## The problem
Based on the entries below, how many lines contain the word "PBEsol"? Respond with only the number.

*** Opening Records ***

Relaxed structures: Ag2In3Bi

Films of Ag2In3Bi with (110) faces were cut to different thicknesses. Each has the bulk's composition, and bare surfaces. Indices refer to the conventional cell of the ordered crystal (Fmm2). On the tetragonal axes of the simpler crystal in which In and Bi aren't told apart, (110) is of the type {112}. The in-plane lattice was held at the bulk's, and all atoms relaxed.

The (110) surface of Ag2In3Bi (Fmm2), 4.9 Å film, relaxed in r2SCAN:
12
Lattice="9.8971 0 0 0 5.7573 0 0 0 17.0139" pbc="T T F"
In 0.214 2.848 6.839
Bi 6.276 1.55 7.046
In 3.135 1.552 7.119
Ag 7.563 4.157 7.272
Ag 2.537 4.356 7.55
In 0.069 0.091 7.999
In 5.018 4.336 9.015
Ag 7.485 0.071 9.464
Ag 2.614 0.269 9.742
In 8.083 2.874 9.895
Bi 1.327 2.877 9.967
In 5.163 1.579 10.175

The (110) surface of Ag2In3Bi (Fmm2), 4.9 Å film, relaxed in PBEsol:
12
Lattice="9.8349 0 0 0 5.7027 0 0 0 17.0139" pbc="T T F"
In 0.126 2.765 6.867
In 3.146 1.494 7.118
Bi 6.36 1.566 7.084
Ag 7.514 4.235 7.312
Ag 2.465 4.27 7.454
In 0.058 0.066 8.158
In 4.976 4.319 8.856
Ag 7.383 0.115 9.56
Ag 2.596 0.149 9.702
Bi 1.442 2.818 9.93
In 8.064 2.891 9.895
In 5.044 1.619 10.147

The (110) surface of Ag2In3Bi (Fmm2), 7.4 Å film, relaxed in r2SCAN:
18
Lattice="9.8971 0 0 0 5.7573 0 0 0 19.4836" pbc="T T F"
In 0.15 3.023 6.691
In 3.066 1.591 7.051
Ag 2.571 4.484 7.282
Ag 7.565 4.306 7.388
Bi 6.173 1.574 7.616
In 0.04 0.224 7.7
In 5.001 4.415 8.828
Ag 2.422 0.072 9.742
Ag 7.848 0.072 9.742
Bi 1.52 2.951 9.742
In 8.357 2.951 9.742
In 5.001 1.486 10.655
In 0.04 5.678 11.783
Bi 6.173 4.328 11.867
Ag 7.565 1.596 12.095
Ag 2.571 1.418 12.202
In 3.066 4.311 12.432
In 0.15 2.879 12.792

The (110) surface of Ag2In3Bi (Fmm2), 7.4 Å film, relaxed in PBEsol:
18
Lattice="9.8349 0 0 0 5.7027 0 0 0 19.4836" pbc="T T F"
In 0.109 2.95 6.747
In 3.093 1.556 7.113
Ag 2.527 4.417 7.286
Ag 7.498 4.28 7.382
Bi 6.214 1.535 7.55
In 0.039 0.192 7.893
In 4.962 4.345 8.822
Ag 2.505 0.072 9.742
Ag 7.63 0.072 9.742
Bi 1.529 2.923 9.742
In 8.295 2.923 9.742
In 4.962 1.501 10.662
In 0.039 5.654 11.591
Bi 6.214 4.311 11.933
Ag 7.498 1.565 12.102
Ag 2.527 1.428 12.198
In 3.093 4.29 12.371
In 0.109 2.896 12.737

The (110) surface of Ag2In3Bi (Fmm2), 9.9 Å film, relaxed in r2SCAN:
24
Lattice="9.8971 0 0 0 5.7573 0 0 0 21.9532" pbc="T T F"
In 0.389 2.799 6.869
Bi 6.411 1.373 6.985
Ag 7.747 4.083 7.188
In 3.317 1.507 7.367
Ag 2.554 4.405 7.682
In 0.043 0.052 7.818
In 5.154 4.088 8.42
Ag 7.404 0.044 9.421
In 8.223 2.728 9.65
Ag 2.197 0.387 9.897
Bi 1.26 3.255 10.326
In 4.786 1.448 10.351
In 9.734 0.172 11.603
Bi 6.209 4.123 11.627
Ag 7.146 1.233 12.056
In 3.275 4.649 12.304
Ag 2.455 1.576 12.532
In 0.205 3.289 13.533
In 4.991 1.568 14.135
Ag 7.503 2.972 14.271
In 8.265 0.113 14.587
Ag 2.799 3.294 14.765
Bi 1.463 0.247 14.968
In 5.338 4.579 15.084

The (110) surface of Ag2In3Bi (Fmm2), 9.9 Å film, relaxed in PBEsol:
24
Lattice="9.8349 0 0 0 5.7027 0 0 0 21.9532" pbc="T T F"
In 0.183 2.861 6.86
Bi 6.415 1.424 7.167
In 3.248 1.545 7.341
Ag 7.553 4.228 7.287
Ag 2.482 4.363 7.515
In 0.051 0.14 7.907
In 4.999 4.265 8.645
Ag 7.451 0.115 9.587
In 8.183 2.853 9.707
Ag 2.379 0.209 9.849
Bi 1.366 3.055 10.11
In 4.864 1.562 10.39
In 9.782 0.042 11.564
Bi 6.284 4.252 11.843
Ag 7.296 1.396 12.104
In 3.265 4.454 12.247
Ag 2.534 1.489 12.366
In 0.081 3.043 13.308
In 4.968 1.464 14.046
Ag 7.399 2.944 14.438
In 8.166 0.059 14.613
Ag 2.636 3.079 14.666
Bi 1.498 0.18 14.787
In 5.101 4.446 15.094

*** Closing Records ***

## Result for this task
3